Another way to invest in cryptocurrency is through derivatives, he said, whether that's a contract for difference (CFD) or other types of products, however, he warned that SMSFs need to be careful about those types of instruments.

“The reason is not only from an investment point of view, but also from a counterparty risk and also regulations because you're not actually holding the underlying assets. You're getting exposure to it, and in most cases, any derivatives exchanges are not on the approved body list under the SIS Act.”

He also mentioned that another way to gain exposure to the asset class is by purchasing bitcoin miners and placing them in a data centre for depreciation.

“Those miners will generate some rewards most often in bitcoin, and they get deposited to a cryptocurrency wallet of your choice,” he said.

“There are many ways to get exposure to cryptocurrencies and each person, or investor, has their own reason for investing in bitcoin.”

One of the most common reasons investors invest in bitcoin and cryptocurrency is that they are a geopolitical hedge, he added.
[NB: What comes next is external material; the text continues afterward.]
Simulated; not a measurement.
{"formula": "Sr3Ti2O7", "space_group": "I4/mmm", "property": "relaxed structure and ground state", "method": {"name": "SCAN", "program": "VASP 6.6.1", "in_general": "The crystal is relaxed with density functional theory in VASP, a plane-wave PAW code, using SCAN, a meta-GGA functional, with spin. DFT starts from a learned potential's guess (PET-MAD or PET-OMat) where that lies near the starting structure, and from the starting structure too where the guess goes far. A few collinear magnetic orders are tried wherever a moment survives, and the relaxation keeps the starting symmetry unless such an order lowers it. All this is at 0 K, for perfectly ordered crystals, without zero-point energy, spin–orbit coupling, a Hubbard U or long-range dispersion forces. VASP gives the energies, forces and stresses, and our own optimiser moves the atoms and the cell, with the stress corrected for the finite cutoff."}, "structure": {"cell": {"a": 3.89, "c": 20.315}, "sites": [["Sr", "2a", 0, 0, 0], ["Sr", "4e", 0, 0, 0.1844], ["Ti", "4e", 0, 0, 0.4027], ["O", "2b", 0, 0, 0.5], ["O", "4e", 0, 0, 0.3066], ["O", "8g", 0, 0.5, 0.0958]], "relaxed_in": "SCAN", "starting_structure": "a measured one from the Crystallography Open Database", "before_relaxation": {"space_group": "I4/mmm", "cell": {"a": 3.899, "c": 20.4}, "sites": [["Sr", "2a", 0, 0, 0], ["Sr", "4e", 0, 0, 0.185], ["Ti", "4e", 0, 0, 0.405], ["O", "2b", 0, 0, 0.5], ["O", "4e", 0, 0, 0.31], ["O", "8g", 0, 0.5, 0.095]]}}, "values": {"volume_Å3_per_atom": 12.81, "density_g_per_cm3": 5.08, "formation_energy_eV_per_atom": -3.424, "band_gap_eV": 2.37, "least_direct_gap_eV": 2.65, "magnetic_order": "none"}, "measured": ["Measured at an unlisted temperature: a = 3.899 Å and c = 20.400 Å (Roczniki Chemii 33, 239, 1959; COD 1530317). The relaxed volume is 0.9% smaller. In the measured cell, the relaxed fractional coordinates put every atom within 0.07 Å of its measured place."], "notes_on_the_results": {"notes": ["Relaxed Sr₃Ti₂O₇: space group I4/mmm, 12 atoms in the primitive cell, 12.81 Å³ per atom, 5.08 g/cm³", "Neighbours: Sr1 has 12 O at 2.75 Å [SrO₁₂ cuboctahedron]. Sr2 has 9 O (1 at 2.48, 4 at 2.65 and 4 at 2.76 Å). Ti has 6 O (5 at 1.95 and 1 at 1.98 Å) [TiO₆ octahedron]. O1 has 2 Ti at 1.98 Å (180° apart) and 4 Sr at 2.75 Å. O2 has 1 Ti at 1.95 Å and 5 Sr (1 at 2.48 and 4 at 2.76 Å). O3 has 2 Ti at 1.95 Å (178° apart) and 4 Sr (2 at 2.65 and 2 at 2.75 Å). The shortest Sr–Ti distance is 3.27 Å, Sr–Sr 3.75 Å and Ti–Ti 3.89 Å.", "Formation energy: −3.424 eV per atom, from fcc Sr (space group Fm-3m, ferromagnetic in SCAN, unlike the real metal), ω-Ti (space group P6/mmm, ferrimagnetic in SCAN, unlike the real metal; SCAN puts this form 27 meV per atom lower than hcp Ti) and O₂ molecules.", "Magnetism: no moments survive from a start with parallel spins.", "Band gap (SCAN): 2.37 eV, indirect, from the zone-boundary point k = (0.5, 0.5, 0) to Γ. The least direct gap is 2.65 eV, at Γ. Here k is in the reciprocal axes of the conventional cell."]}, "run_times": {"this_calculation": ["VASP, SCAN single point, 2 runs (12 atoms): 2.3 min (49 k-points, spin-polarised, light settings) and 3.0 min (128 k-points) on 4 vCPUs (Intel Xeon).", "The learned potential PET-OMat, finite-difference Hessian to precondition DFT's relaxation (12 atoms): 11 s on 4 vCPUs (AMD EPYC).", "VASP, SCAN relaxation (12 atoms, 49 k-points, 3 steps): 4.6 min on 4 vCPUs (Intel Xeon).", "VASP, SCAN single point with band energies (12 atoms, 64 k-points, bands at 88 k-points): 7.0 min on 4 vCPUs (Intel Xeon).", "Together these used 68 vCPU-minutes."]}}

“If there's any uncertainty around something like an international political regime, or if there's any potential wars or conflicts or uncertainty in the world that revolves around politics and how countries interact with each other, then typically markets don't like uncertainty and they price themselves down.”

“But bitcoin is commonly seen as a hedge against that. And I think that's the line of reasoning that BlackRock and some of the major bitcoin ETFs have promoted. They say that Bitcoin is neither a risk-on or a risk-off asset. Instead, it's a geopolitical hedge.”

He continued that a second narrative around bitcoin investment is that it is a superior form of gold.

“The most common reason for picking bitcoin over gold is the fact that it's more easily transportable and easier to secure. You don't have to rely on third-party custodians, and I think that means something to people.”

Some investors look at bitcoin through a monetary lens, Ho said.

“I'm sure people have heard this a lot, especially back in the early days, where if money supply goes up, then asset prices should go up as well, because people say quite casually, when the government prints money, the real dollar value of the of the purchasing power goes down.”

“So bitcoin is a hedge against that ... but it's important to make sure that the reason for investing, particularly for an SMSF, is in accordance with its investment strategy.”